The dspconload command lets you see the current load on a connection. With the statistics provided by dspconload, you can determine whether the current load on the connection suggests a modification to the connection or possible troubleshooting.

Cards on Which This Command Runs

AXSM, AXSM-E

Syntax

dspconload <ifNum> <vpi> <vci>

ifNum

Logical interface (port) number. For AXSM, the range is 1-60. For AXSM-E, the range is 1-32.

vpi

The VPI of the connection. The range is 0-4095.

vci

The VCI of the connection. The range is 0-65635.


Related Commands

dspcons, dspcon, dspload

Attributes

Log: no

State: active, standby

Privilege: ANYUSER


AXSM Example

Display the load on the connection with a VPI and VCI of 101 and 101, respectively, on logical port 3. In this case, no traffic currently exists on the connection. 

MGX8850.10.AXSM.a > dspconload 3 101 101

Getting the stats. Please wait ...

                        Ingress            Egress

Cell rate (cps)       : 0                  0

AXSM-E Example

Display the load on the connection with a VPI and VCI of 10 and 100, respectively, on logical port 1.

#####

• _Assignment 1_
Use the dspconload text to answer these questions briefly.
(a) What is the range of the logical interface number for AXSM-E?
(b) What privilege is given under "Attributes"?
(c) On which logical port is the connection in the AXSM example?
• _Assignment 2_
List every command that the dspconload text gives under "Related Commands".

• _Data excerpt_
#####

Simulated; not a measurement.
{"formula": "Cs2GeSe4", "space_group": "C2/m", "property": "lattice thermal conductivity", "of": {"temperature_K": 300}, "method": {"name": "the phonons' Boltzmann equation with three-phonon, four-phonon and isotope scattering, and wave-like tunnelling between branches, on forces from r²SCAN+rVV10", "program": "The DFT code, phono3py 4.13 and FourPhonon 1.3, with our own scripts for the force constants", "known_error": "In our test of r²SCAN near 300 K on 44 crystals that are bonded in three dimensions, it lay typically 13% above single crystals' measured values and 50% above polycrystals', and one in ten was off by a factor of 2."}, "notes": ["The crystal is taken as perfectly ordered, and any mixing of its elements on one kind of site, as in a solid solution, would usually lower the conductivity, and greatly if their masses differ widely.", "The conductivity is a mean over directions, for the perfect lattice as it is at 0 K, whether or not that survives to this temperature.", "The force constants were fitted to the forces in 100 randomly displaced supercells, with Born charges found by perturbation theory with r²SCAN.", "The strongest bonds set the cubic forces' share, which says little of a loosely held atom.", "The carriers' medians are weighted by the heat that each mode carries, and that of the free path needn't be the product of the other two. These medians follow whichever modes still carry the heat, so more scattering can raise them.", "Branches are counted from the lowest at each wavevector.", "The phonons' mesh has 630 wavevectors, and a listed mode's share of the heat is that of all its equivalent wavevectors together. The modes nearest Γ also stand for the longer waves that the mesh misses, so their shares, and those of the lowest frequencies, depend on the mesh.", "Tunnelling between branches is in the conductivity, and is left out of the shares of the heat and of the medians.", "An element's sites are numbered in the order in which the structure lists them.", "Wavevectors q are in the reciprocal axes of the conventional cell.", "The remaining notes are on the crystal's structure and ground state.", "The gap in r²SCAN+rVV10 is typically 20 to 30% too narrow, by our tests."], "caution": "The crystal's structure or ground state is in some doubt; see the notes after the results.", "values": {"conductivity_W_per_m_K": 0.49, "conductivity_by_axis_W_per_m_K": {"a": 0.45, "b": 0.57, "c": 0.42}, "principal_conductivities_W_per_m_K": [0.42, 0.47, 0.57], "isotopically_pure_conductivity_W_per_m_K": 0.49, "conductivity_in_100_nm_grains_W_per_m_K": 0.42, "conductivity_by_axis_within_one_100_nm_grain_W_per_m_K": {"a": 0.39, "b": 0.5, "c": 0.36}, "frequency_below_which_heat_is_carried_in_100_nm_grains_cm-1": {"50%": 25, "90%": 56}, "percent_of_heat_by_the_lowest_three_branches_in_100_nm_grains": 72, "lattice_thermal_diffusivity_mm2_per_s": 0.44, "isochoric_heat_capacity_MJ_per_m3_K": 1.12, "heat_carriers": {"median_free_path_nm": 11, "median_speed_km_per_s": 1.3, "median_lifetime_ps": 6.7, "percent_of_heat_capacity_that_carries_half_the_heat": 1.1}, "frequency_below_which_heat_is_carried_cm-1": {"50%": 21, "90%": 50}, "percent_of_heat_by_frequency_cm-1": {"0 to 10": 14, "10 to 20": 33, "20 to 30": 24, "30 to 40": 13, "40 to 50": 7, "50 to 60": 3, "60 to 70": 3, "over 70": 5}, "percent_of_heat_by_branch": {"1": 29, "2": 25, "3": 22, "4": 5, "5": 3, "6": 2, "7 to 42": 13}, "modes_that_carry_the_most_heat": [{"branch": 3, "at": "q = (1/5, 1/9, −1/7)", "equivalent_wavevectors": 4, "frequency_cm-1": 17, "speed_km_per_s": 2.2, "lifetime_ps": 22, "percent_of_heat": 2.2}, {"branch": 3, "at": "q = (1/5, 0, −1/7)", "equivalent_wavevectors": 2, "frequency_cm-1": 14, "speed_km_per_s": 2.5, "lifetime_ps": 28, "percent_of_heat": 2.1}, {"branch": 2, "at": "q = (0, 1/9, 0)", "equivalent_wavevectors": 2, "frequency_cm-1": 6, "speed_km_per_s": 1.2, "lifetime_ps": 99, "percent_of_heat": 1.7}, {"branch": 3, "at": "q = (0, 1/9, 1/7)", "equivalent_wavevectors": 4, "frequency_cm-1": 17, "speed_km_per_s": 2.2, "lifetime_ps": 16, "percent_of_heat": 1.7}, {"branch": 3, "at": "q = (0, 1/9, 0)", "equivalent_wavevectors": 2, "frequency_cm-1": 13, "speed_km_per_s": 2.7, "lifetime_ps": 19, "percent_of_heat": 1.6}, {"branch": 1, "at": "q = (1/5, 0, −1/7)", "equivalent_wavevectors": 2, "frequency_cm-1": 6, "speed_km_per_s": 1.1, "lifetime_ps": 110, "percent_of_heat": 1.5}, {"branch": 3, "at": "q = (1/5, 1/9, 0)", "equivalent_wavevectors": 4, "frequency_cm-1": 17, "speed_km_per_s": 2.4, "lifetime_ps": 13, "percent_of_heat": 1.5}, {"branch": 2, "at": "q = (1/5, 0, 0)", "equivalent_wavevectors": 2, "frequency_cm-1": 7, "speed_km_per_s": 1.4, "lifetime_ps": 65, "percent_of_heat": 1.5}], "heat_capacity_weighted_anharmonic_linewidth_percent_of_frequency": 3.7, "cubic_forces_at_classical_thermal_displacements_percent_of_harmonic": 23, "four_phonon_percent_of_heat_carrying_phonons_scattering": 11, "tunnelling_percent_of_conductivity": 18}, "structure": {"cell": {"a": 15.293, "b": 7.615, "c": 10.082, "beta": 121.8}, "sites": [["Cs", "4i", 0.0897, 0, 0.3555], ["Cs", "4i", 0.3407, 0, 0.2157], ["Ge", "4i", 0.3415, 0, 0.7966], ["Se", "4i", 0.182, 0, 0.7689], ["Se", "4i", 0.3736, 0, 0.5995], ["Se", "8j", 0.0863, 0.2489, 0.0319]], "relaxed_in": "r²SCAN+rVV10", "starting_structure": "a calculated one from the Materials Project"}, "ground_state": {"method": "r²SCAN+rVV10", "program": "dft", "energy_above_hull_meV_per_atom": 0, "magnetic_order": "none"}, "notes_on_the_results": {"notes": ["The direction of the lowest principal value lies 6° from c.", "The conductivity would be 12% higher without four-phonon scattering, and unchanged in the relaxation-time approximation.", "Our own correction for the longest sound waves, which phono3py's mesh samples poorly, gives 9% of the conductivity.", "The grains' walls are taken to scatter every phonon. The conductivity in grains includes 0.09 W/(m K) of tunnelling, which was calculated again with the walls' scattering added to the modes' widths. The values by axis within one grain include tunnelling.", "Tunnelling isn't calculated again for the mean values without four-phonon scattering and with one isotope of each element, but is held at 0.09 W/(m K).", "By the fitted force constants, the lowest optical mode at Γ is 27 cm⁻¹, moving the atoms mostly along b, with 61% of its kinetic energy on Se (30% on Se3 and 20% on Se2), 23% on Cs (21% on Cs1) and 16% on Ge; and the lowest mode of the waves that double the cell, at q = (0, 0, 1/2), is 15 cm⁻¹, moving the atoms mostly along b, with 50% of its kinetic energy on Se (27% on Se3 and 13% on Se1), 38% on Cs (23% on Cs2 and 15% on Cs1) and 12% on Ge. Under 40 cm⁻¹ the fit can be off by tens of cm⁻¹, and can hide a weak instability. A mode can be low because its atoms are heavy, so these shares needn't show which atom is held most loosely.", "A separate calculation of its harmonic spectrum, by frozen waves, found no imaginary mode at its own wavevectors.", "The remaining notes are on the crystal's structure and ground state.", "Learned potentials relaxed some other structures of this formula and put them higher, and DFT didn't calculate them, so one may still be lower."]}, "run_times": {"this_property": ["Drawing of randomly displaced supercells: 2 s on 4 vCPUs (Intel Xeon).", "r²SCAN+rVV10 single point, 104 runs: from 11 s (42 atoms, 6 k-points) to 50 s (70 atoms, 9 k-points) on 16 vCPUs, summing to 39 min.", "r²SCAN DFPT permittivity and Born charges with their ground state (14 atoms, 36 k-points, further k-points of its own for the field's response): 75 s on 16 vCPUs (AMD EPYC).", "phono3py and FourPhonon, phonon Boltzmann transport with three-phonon scattering and randomly sampled four-phonon processes, after a fit of force constants to given forces (14 atoms, 630 three-phonon q-points): 8.2 min on 16 vCPUs (AMD EPYC).", "Together these used 13 vCPU-hours."]}}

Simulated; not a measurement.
{"formula": "Sr2TmRuO6", "space_group": "P2_1/c", "property": "electric field gradients and quadrupole couplings", "method": {"name": "r²SCAN", "program": "our DFT code", "known_error": "In our tests on 74 crystals, none a known magnet or with a U, 83 quadrupole couplings lay typically 10% from the measured ones, but small ones can be far off, and in four salts with nearly degenerate d orbitals Fe's Mössbauer splittings were mostly 1.6 to 3 times too large."}, "notes": ["The gradients are for atoms at rest. Vzz is the tensor's principal value of largest size. A coupling is the size of eQVzz/h, for the isotope's tabulated quadrupole moment Q (Stone, IAEA, INDC(NDS)-0833, 2021). A site's number counts its element's sites in the structure's order.", "The gradients are those of the magnetic state, whose order, uneven filling of the orbitals or slight distortion can give a site a gradient or an asymmetry that the structure's symmetry forbids. Where it makes a site's atoms differ, the largest is given. An NQR line leaves out the hyperfine field of that order, which would split it.", "Any hyperfine field from the 4f moments of Tm is left out.", "The remaining notes are on the crystal's structure and ground state.", "Tm is calculated as trivalent, with its 4f electrons held in the core, so their moment and levels are left out. Its PAW file is pslibrary's, regenerated with an added f projector that was set by agreement with VASP.", "Tm's empty 4f level may really lie below the conduction band, and narrow the gap.", "r²SCAN can choose the wrong magnetic order, or give one to a crystal that really has none."], "caution": "Some of these results are doubtful; see the notes after them.", "structure": {"cell": {"a": 5.738, "b": 5.754, "c": 9.916, "beta": 125.09}, "sites": [["Sr", "4e", 0.2568, 0.0283, 0.7508], ["Tm", "2a", 0, 0, 0], ["Ru", "2d", 0.5, 0, 0.5], ["O", "4e", 0.1979, 0.0135, 0.2642], ["O", "4e", 0.2677, 0.7055, 0.0346], ["O", "4e", 0.3321, 0.2313, 0.0355]], "relaxed_in": "r²SCAN", "starting_structure": "a calculated one from the Materials Project"}, "values": {"sites": {"Sr": {"Vzz_1e21_V_per_m2": -4.13, "asymmetry": 0.55, "isotope": "87Sr", "quadrupole_coupling_size_MHz": 30.5, "highest_NQR_line_MHz": 4.95}, "Tm": {"Vzz_1e21_V_per_m2": null}, "Ru": {"Vzz_1e21_V_per_m2": 0.4, "asymmetry": 0.98, "isotope": "101Ru", "quadrupole_coupling_size_MHz": 4.5, "highest_NQR_line_MHz": 1.19}, "O1": {"Vzz_1e21_V_per_m2": 5.53, "asymmetry": 0.2, "Vzz_axis": "towards a neighbouring Ru", "isotope": "17O", "quadrupole_coupling_size_MHz": 3.42, "highest_NQR_line_MHz": 1.02}, "O2": {"Vzz_1e21_V_per_m2": 5.46, "asymmetry": 0.24, "Vzz_axis": "towards a neighbouring Ru", "isotope": "17O", "quadrupole_coupling_size_MHz": 3.38, "highest_NQR_line_MHz": 1.0}, "O3": {"Vzz_1e21_V_per_m2": 5.57, "asymmetry": 0.26, "Vzz_axis": "towards a neighbouring Ru", "isotope": "17O", "quadrupole_coupling_size_MHz": 3.45, "highest_NQR_line_MHz": 1.02}}}, "ground_state": {"method": "r²SCAN", "program": "our DFT code", "energy_above_hull_meV_per_atom": 0, "magnetic_order_without_4f_moments": "antiferromagnetic"}, "notes_on_the_results": {"notes": ["In 10²¹ V/m², Vzz comes out as +1.79 (asymmetry 0.64) at Tm. That isn't given as a value, since the 4f electrons are frozen as a round shell, which leaves out their own gradient.", "By Löwdin's projections, O1's p orbital along the axis of Vzz holds 1.55 electrons, and the two across it 1.70 each on average; O2's p orbital along the axis of Vzz holds 1.55 electrons, and the two across it 1.70 each on average; O3's p orbital along the axis of Vzz holds 1.55 electrons, and the two across it 1.70 each on average. These counts move charge from anions to cations, so they compare only between sites with like neighbours, and to about 0.03 electron. In our tests an imbalance of under 0.2 electron followed the gradient poorly.", "Where the asymmetry is near 1, Vzz's sign and axis say little.", "The remaining notes are on the crystal's structure and ground state.", "Without a U, the gap in r²SCAN of a compound with moments on an open d shell can be several times too narrow.", "The ground state leaves out spin–orbit coupling, which is strong on Ru, and can change or remove the moments, and with them the order and any gap."]}, "run_times": {"this_property": ["Our DFT code, r²SCAN single point with electric field gradients (20 atoms, 150 k-points, spin-polarised): 39 s on 16 vCPUs (AMD EPYC).", "Our DFT code, r²SCAN single point (20 atoms, 150 k-points, spin-polarised): 41 s on 16 vCPUs (AMD EPYC).", "Together these used 21 vCPU-minutes."]}}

#####

• _Answer 1_
(a) 1-32
(b) ANYUSER
(c) Logical port 3

• _Answer 2_
dspcons
dspcon
dspload